### Exercise goal
Use the Yoho announcement to answer these questions.
1. What is the most cash, in total, that can be paid under the Offer?
2. What date is on PrivateCo's independent engineering report?
3. About how many net acres of undeveloped land are there?
===== Selected text =====
AGM Documents 3

Yoho Announces Agreement to Acquire Private Company

Calgary, Alberta – May 26, 2010 - Yoho Resources Inc. ("Yoho") (TSXV: YO) is pleased to announce that it has entered into an agreement pursuant to which it will make an offer (the "Offer") to acquire, subject to certain conditions, all of the issued and outstanding shares of a private oil and gas company (“PrivateCo”), with assets in Yoho’s core operational area of the Peace River Arch. Under the terms of the Offer, shareholders of PrivateCo may elect to receive either: (i) 0.3536 of a common share of Yoho; (ii) $0.85 cash; or (iii) a combination of the foregoing, for each PrivateCo share tendered pursuant to the Offer, subject to an aggregate cash maximum of $6.0 million. Assuming PrivateCo shareholders elect to receive the aggregate cash maximum under the Offer, Yoho will issue an aggregate of 6,875,000 common shares to acquire all of the outstanding shares of PrivateCo. The Offer will be an “exempt take-over bid” under applicable securities laws.

Pursuant to the Offer, Yoho will acquire production of approximately 500 boe per day (58% oil), 1.5 MMboe of proven plus probable reserves (based on PrivateCo’s independent engineering report dated December 31, 2009) and an estimated $1.1 million of PrivateCo’s positive working capital after deducting estimated transaction obligations. This acquisition is expected to increase Yoho's oil production weighting, add to Yoho’s existing operations in the Peace River Arch and add several new development oil drilling locations to Yoho’s current inventory. The undeveloped land totals approximately 27,000 net acres, which Yoho has internally valued at $2.1 million.
===== Study material =====
Computed values

HfTa$_5$W$_6$ [C2/m], neutral W monovacancy (14-fold site), 24-atom cell, from the pure elements by DFT (PBEsol) → energy of formation 2.87 eV
L12 AgPd$_3$(1 1 1) surface, 6.8 Å film by hybrid DFT (HSE06) (remark: doubtful) → DOS near E$_F$ (about ±0.2 eV) 0.649 states/eV per atom
Ga$_4$Mn$_3$(0001) surface [R-3m], 6.5 Å film by HISS → theoretical energy band gap 0.00 eV
CuGaSr$_2$ [R3m], substitutional Zr on the Sr site (site 1 of 2), 1 in 14 by rev-vdW-DF2 → DOS near E$_F$ (about ±0.4 eV) 0.810 states/eV per atom
C$_2$Eu [I4/mmm] by DFT (r2SCAN) → DOS near E$_F$ (about ±0.2 eV) 1.556 states/eV per atom, average Fermi velocity 0.804 10⁵ m/s, spin polarization P close to the Fermi level 93.41 %, largest local spin magnetic moment μ$_{spin}$ 6.634 μB
Al$_3$NbPd$_2$(1 0 1) surface [P4/mmm], 8.5 Å film by DFT (LDA) → DOS near E$_F$ (about ±0.2 eV) 0.516 states/eV per atom
LaZrNO2 [Pnma], C substituting for N, 1 in 8 by r2SCAN+D3(BJ) → substitution energy E$_{sub}$ 4.29 eV
As$_6$LaY$_5$ [C2/m] by DFT (r2SCAN) → a 7.216 Å, lattice parameter b 12.50 Å, unit-cell edge length c 7.215 Å, density 5.594 g/cm^3, mean distance to the closest neighbouring atom 2.909 Å, lattice parameter β (conventional cell) 109.5 °
BrCoTe [Cm], neutral Co monovacancy, 36-atom cell by GW (G0W0@r2SCAN) → theoretical widest band gap in the vicinity of the Fermi level 0.690 eV, theoretical energy of the lowest unoccupied state relative to the highest occupied state 0.690 eV
C$_4$CrHf$_2$Ti(0 1 0) surface [C2/m], 6.3 Å film by HSE12s → DOS near E$_F$ (about ±0.2 eV) 0.188 states/eV per atom, spin polarization P close to the Fermi level 13.30 %, largest local spin magnetic moment μ$_{spin}$ 1.810 μB
beta-O$_4$SiSr$_2$ [P2$_1$/c] by MS0 (remark: doubtful: it includes the strain energy of another functional's geometry) → enthalpy of formation -3.21 eV per atom; vs experiment: formation enthalpy = -2329 kJ/mol, or -3.448 eV/atom (monoclinic)
Zn5SSe3Te [R3m], (11-20) surface, 8.0 Å film by DFT (PBEsol) → conduction band minimum below the vacuum level 3.71 eV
=====
### Output for this exercise
1. $6.0 million
2. December 31, 2009
3. Approximately 27,000 net acres